[Aim of the task]:
Scan the material for the word "Fermi" and return every matching line.
*** Begin section ***
Computed values

compound, symmetry, functional, mean atomic volume [A^3/atom], expt.
BaSrTa2N2O4, I-42m, GGA-PBEsol, 13, -
Zn2SO, "P4/mmm, tetragonal", PET-OMAD-S (machine-learned potential), 13, -
ordered Sb2S0.5Te2.5, "P-1, triclinic", PBE+D3(BJ), 30, -
ordered CsCdI2.5Br0.5, "I4/mmm, tetragonal", r2SCAN meta-GGA, 41, -
ZrHfSe4, I-4m2, GGA-PBEsol, 25, -
BaSrCoMnO5, "Pmmm, orthorhombic", GGA-PBE, 13, -
RbNaTiO3, "C2/c, monoclinic", GGA-PBEsol, 15, -
scandium orthotantalate, "I-4m2, tetragonal", SevenNet-l3i5+D3(BJ) (machine-learned potential), 13, -
TaWN2, Imm2, r2SCAN meta-GGA, 10, -
CaSn, "Cmcm, orthorhombic", PET-MAD-S 1.6 (machine-learned potential), 30, -
ScInGa2O6, "Cm, monoclinic", GGA-PBE, 13, -
hafnium(III) nitride, "P63/mmc, hexagonal", PET-OMAD-S (machine-learned potential), 11, HfN (Fm-3m): volume = 11.53 Å³/atom (diffraction)
Mn2SeSO8, "Amm2, orthorhombic", GGA-PBE, 13, -
SnSi2C3, P3m1, DFT-LDA, 12, -
Sr2HfSnO6, I4/m, MACE-MPA-0 (machine-learned potential), 14, -
ordered Mg0.5Zn0.5Si0.5Ge0.5O3, "R3, rhombohedral", rigid-ion Morse (force field), 9, -
ordered In0.5Al0.25Ga0.25N, "Pm, monoclinic", PBEsol+D3, 13, -
RuIr3Si8, "Cmmm, orthorhombic", PET-OMAD-S (machine-learned potential), 15, -
PbScAlSnO6, "R3, rhombohedral", SevenNet-0 (machine-learned potential), 12, -
ditantalum pentoxide, "Pmmn, orthorhombic", SevenNet-0 (machine-learned potential), 14, Ta2O5 (Pmmm): volume = 12.73 Å³/atom (diffraction)
dilithium cyanamide, "I4/mmm, tetragonal", PET-OMat-S (machine-learned potential), 12, volume = 11.78 Å³/atom (diffraction)
ordered Mg0.5Cd0.5O, "P4/mmm, tetragonal", PET-MAD-S 1.6 (machine-learned potential), 12, -
ordered GaTe0.5Se0.5, "Cm, monoclinic", PBE+D3(BJ), 27, -
zinc-blende Si0.5Ge0.5, -, GGA-PBEsol, 21, -
zinc-blende cadmium(II) telluride, -, SevenNet-0 (machine-learned potential), 36, volume = 34.01 Å³/atom (diffraction)
Mn3ZnF8, P2/m, DFT-LDA, 12, -
Zr2TiN3, "Immm, orthorhombic", GGA-PBEsol, 11, -
GaAlNAs, P3m1, GGA-PBEsol, 16, -
GeI2, R-3m, DFT-LDA, 34, GeI2 (P-6m2): volume = 32.94 Å³/atom (diffraction)
α-sodium vanadium trioxide, -, GGA-PBEsol, 14, NaVO3 (Cc): volume = 13.74 Å³/atom (diffraction)
ordered Si0.75Ge0.25O2, "C2, monoclinic", rigid-ion Morse (force field), 14, -
ordered Si0.375Ge0.625, "P-43m, cubic", PET-MAD-S 1.6 (machine-learned potential), 22, -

{"formula": "Sr2RhPd3Ge4", "sg": "P-4m2", "xc": "DFT (r2SCAN)", "imaginary part of the interband dielectric function at 0.5 eV": 38, "imaginary part of the interband dielectric function at 0.75 eV": 43, "imaginary part of the interband dielectric function at 1 eV": 41, "imaginary part of the interband dielectric function at 1.25 eV": 28, "imaginary part of the interband dielectric function at 1.5 eV": 21, "imaginary part of the interband dielectric function at 2 eV": 12}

Computed values

ZnYLiAs$_2$ (space group P3m1, #156) was studied in DD-RSH-CAM with spin-orbit coupling, where its theoretical DD-RSH-CAM minimum direct gap minus fundamental gap equals 0.81 eV.
Within r²SCAN+rVV10, NF$_3$ (space group P6$_3$mc, #186) is found to have a density of 2.18 g/cm^3 and a cohesive energy (E$_{coh}$) of 2.43 eV atom⁻¹.
Within r2SCAN, Zn$_2$SrN$_2$ (space group P-3m1, #164) is found to have a bulk modulus K of 122 GPa.
Within ensemble Monte Carlo (on r²SCAN's valleys corrected by HSE06), InZnHgAgSeS$_3$ (space group P1, #1) is found to have an electron v$_{avg}$ from x = 0 to 50 nm under an applied field of 100 kV/cm of 3.28 10⁷ cm/s and an electron drift velocity at 100 kV/cm of 1.03 10⁷ cm/s.
Within r²SCAN+U, HfV3O8 (space group Pca21) (remark: the magnetic order is undecided) is found to have a maximum local magnetic moment of 0.85 μ_B, a magnetic polarization J of 0.29 T and a min(E$_{non}$-FM) − E$_{FM}$ of 0.0 meV per magnetic atom.
Mo$_2$WSe$_2$S$_4$ (space group R3m, #160) was studied in HSE06+D3, where its theoretical E$_{gap}$ equals 1.1 eV.
SnIn$_2$CdP$_4$ (space group I-4, #82) (temperature: 300) was studied in Boltzmann equation in r²SCAN, where its directionally averaged lattice contribution to the thermal conductivity at 300 K (DFT, r2SCAN) equals 26.3 W/m·K, its lowest principal lattice thermal conductivity at 300 K from the phonon Boltzmann equation with r2SCAN force constants equals 25.03 W/m·K, its highest-to-lowest directional ratio of lattice thermal conductivity κ$_l$ at 300 K obtained by solving the BTE with r2SCAN force constants equals 1.08, its r2SCAN BTE mode-averaged phonon linewidth normalized by frequency at 300 K equals 0.33 % and its ratio of coherence conductivity κ$_c$ to total lattice thermal conductivity κ$_L$ at 300 K (BTE with the r2SCAN functional) equals 0.31 %.
Within r2SCAN, GaNb$_2$Ti (space group P4$_2$/mmc, #131) is found to have a density of 7.47 g/cm^3, an energy relative to competing phases of 86 meV/atom, a cohesive energy (E$_{coh}$) of 5.35 eV atom⁻¹ and an electronic density of states at the Fermi level N(E$_F$) of 1.14 per eV per atom.
Within r²SCAN+rVV10, AgPdMg$_2$GeSb (space group R3m, #160) is found to have a G of 26 GPa and a Young's modulus E of 70 GPa.
V$_7$SbO$_{20}$ (space group P4/n, #85) was studied in r²SCAN+rVV10, where its theoretical E$_{gap}$ equals 1.2 eV.
Within r2SCAN, ZrSBr (space group F-43m, #216) is found to have a maximum local magnetic moment of 0.24 μ_B, a magnetic polarization J of 0.00 T and a min(E$_{non}$-FM) − E$_{FM}$ of -8 meV per magnetic atom.
Within r²SCAN with the gap of HSE06, with independent particles, Al$_4$Be$_{24}$RuCo$_4$FeSi$_2$ (space group P3m1, #156) is found to have an imaginary refractive index k of the film at 365 nm of 2.48 and a thin-film refractive index (n) at λ = 365 nm of 4.11.
Within optB86b-vdW, BS (space group P6$_3$/mmc, #194) is found to have a mean atomic volume of 14 Å3/atom.
WTaNaKO$_6$ (space group P4bm, #100) was studied in r2SCAN, where its ΔH$_f$ equals -2.6 eV atom⁻¹.
Sn$_2$Cu$_2$La (space group P4/nmm, #129) was studied in r²SCAN, for the best-conducting or the mean polarisation (remark: above a zero of ε1 at 1.53 eV that is too damped to count), where its energy of the first plasmon for the polarisation of highest conductivity or averaged over polarisations equals 13.20 eV.
Within r2SCAN, GeSi$_{11}$C$_{12}$ (101) (space group P-4m2, #115) (remark: may be polar) is found to have a γ$_{surf}$ of 3.4 J m-2.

| compound | symmetry | theory | remark | formation energy per atom [eV atom⁻¹] |
|---|---|---|---|---|
| MoPtNi | Imm2 | DFT (LDA) | doubtful: it includes the strain energy of another functional's geometry | -0.27 |
| BaSrZrRuO6 | F-43m | MACE-MPA-0 (machine-learned potential) | - | -2.65 |
| ordered BiTe₀.₅Se₀.₅ | P3m1 | PET-MAD-S 1.6+D3(BJ) (machine-learned potential) | - | -0.31 |
| AlB3P2As2 | R3m | PET-OMAD-S (machine-learned potential) | - | -0.14 |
Computed values

r²SCAN gives the Ca-La-Ag-Al compound Ca2LaAg2Al7 (space group R-3m, No. 166) a wavelength (dip in reflectance) of 440 nm and a reflectance (dip in reflectance) of 55 %.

Formula & Space group & Case & Theory & Remark & Result & observed \\
\hline
Pb₄Hf₂ZrNbO₁₂ & I4/mmm, #139 & - & TPSS & doubtful: it includes the strain energy of another functional's geometry & formation energy referenced to the P4/mmm phases of Pb₂HfNbO₆ and Pb₂HfZrO₆ 4.399 meV per atom & - \\
BiSbSe₂Te & R3̄m, #166 & 2D form, 1-layer & PBE+D3(BJ) & - & formation energy from the elements -0.17 eV atom⁻¹ & - \\
Fe₅Ni (112̄0) surface & R3̄m, #166 & d_slab = 7.8 Å & DFT (PBE) & - & computed bandgap energy 0.00 eV & - \\
LuScSbBi & - & (112̄0) thin film, approximately 9 Å thick, with P on the outermost Bi sites & HSEsol & - & computed bandgap energy 0.64 eV & - \\
Fe₄Co (100) surface & C2/m, #12 & d_slab = 17.1 Å & DFT (PBEsol) & - & workfunction 4.26 eV & - \\
Al₂O₃ & R3̄, #148 & In replacing Al (site 1 of 3), sublattice concentration 1/16 & DFT-LDA & - & substitution energy 5.14 eV & - \\
Hf₂PtNiSn₂ (112̄0) surface & R3m, #160 & d_slab = 6.6 Å & PW91 & - & workfunction 4.12 eV & - \\
double perovskite LiLa₂RuO₆ (010) surface & - & d_slab = 11.6 Å & r2SCAN+D3(BJ)-ATM & not the ground state; doubtful: it includes the strain energy of another functional's geometry & surface energy 1.43 J/m² & - \\
Mg₂H₂O₃ & P3̄m1, #164 & F replacing O (6-fold site), sublattice concentration 1/12 & r2SCAN+D3(BJ) & - & a-axis length 3.064 Å; lattice parameter c 8.796 Å; avg. dopant–NN distance (6 neighbors) 2.251 Å; relative change in mean atomic volume 24.34 % & - \\
Zn₃Si₂GeN₆ & C2/m, #12 & - & DFT-LDA & doubtful: it includes the strain energy of another functional's geometry & formation energy from the elements -0.47 eV atom⁻¹ & - \\
PdNiSi2 & Pmc21 & neutral O interstitial, 32-atom cell, from the pure elements & DFT-LDA & doubtful: it includes the strain energy of another functional's geometry & E_form -1.09 eV & - \\
MoN & P6₃/mmc, #194 & O replacing N, sublattice concentration 1/16 & DFT (PBE) & - & D(E) averaged from about 0.4 eV below to about 0.4 eV above EF 0.441 states/eV per atom & - \\
In₂GaAlO₆ & R3̄, #148 & - & SevenNet-0+D3(BJ) (machine-learned potential) & without LO-TO splitting & highest optical phonon frequency at Γ 655 cm^-1 & - \\
Ti₂SiO₆ & C2, #5 & - & DFT (PBE) & - & theoretical density 2.257 g/cc; average nearest-neighbor distance 1.717 Å; a-axis length 9.409 Å; unit-cell parameter b 5.648 Å; lattice parameter c 6.085 Å; conventional unit-cell parameter β 90.35 ° & - \\
In₂NAs & P3m1, #156 & - & PBE+D3 & - & D(E) averaged from about 0.2 eV below to about 0.2 eV above EF 0.194 states/eV per atom & - \\
C & R3̄m, #166 & - & LAK & - & computed bandgap energy 0.00 eV & C (diamond, Fd-3m): band gap = 5.3 eV (0 K) \\
GeSi5N8 & I-4 & Bi substituting for Si (site 2 of 2), 1 in 20 & PBE+D3 & - & computed largest Eg near the Fermi energy 1.865 eV; computed HOMO-LUMO energy gap ΔEHL 0.308 eV & - \\
fcc Pd (111) surface & - & d_slab = 13.4 Å & DFT (PBE) & - & surface energy 1.40 J/m² & Pd (fcc, Fm-3m): mean surface energy = 2.1 J/m² \\
Hf₃Ti₂Ga₃ & P6₃/mcm, #193 & neutral antisite Ti on the Ga sublattice, 32-atom supercell, elemental reference states & DFT-LDA & - & E_form 1.61 eV & - \\
In₃Se₂S & Cm, #8 & 2D form, 1-layer & PBE+D3(BJ) & - & conduction band minimum below the vacuum level 4.40 eV & - \\
Sc2GaAlSe6 & R3 & - & PET-OMAD-S (machine-learned potential) & - & average volume per atom 22.3 Å^3/atom & - \\
TiMoSe₂Te₂ & P3m1, #156 & - & r2SCAN meta-GGA & - & D(E) averaged from about 0.4 eV below to about 0.4 eV above EF 0.304 states/eV per atom & - \\
ordered In₀.₅Ga₀.₅Se & P3m1, #156 & 2D form, 2-layer-thick film & PBE+D3(BJ) & - & computed bandgap energy 1.05 eV & - \\
PtCu4 & Immm & (001) surface, 13.2 Å film & r2SCAN meta-GGA & - & D(E) averaged from about 0.2 eV below to about 0.2 eV above EF 0.388 states/eV per atom & - \\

Computed values

Formula	System	Method	Calculated VBM–CBM gap [eV]
Mg2PbS3	(11-20) film, about 8 Å thick (on the ordered crystal's own axes), with Sn for the outermost Pb	HSE06	2.3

Simulation summary

Within r2SCAN+U, CsIn2NpBr6 in R3 is found to have a nearest neighbours (Np–Br) of 2.89 Å, a nearest neighbours (In–Br) of 3.21 Å and a nearest neighbours (Cs–Br) of 3.57 Å.
Y3ONS2 in C2/m was studied in r²SCAN, where its distance to the next valence band equals 0.05 eV.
*** End section ***
[Solution below]:
Within r2SCAN, GaNb$_2$Ti (space group P4$_2$/mmc, #131) is found to have a density of 7.47 g/cm^3, an energy relative to competing phases of 86 meV/atom, a cohesive energy (E$_{coh}$) of 5.35 eV atom⁻¹ and an electronic density of states at the Fermi level N(E$_F$) of 1.14 per eV per atom.
GeSi5N8 & I-4 & Bi substituting for Si (site 2 of 2), 1 in 20 & PBE+D3 & - & computed largest Eg near the Fermi energy 1.865 eV; computed HOMO-LUMO energy gap ΔEHL 0.308 eV & - \\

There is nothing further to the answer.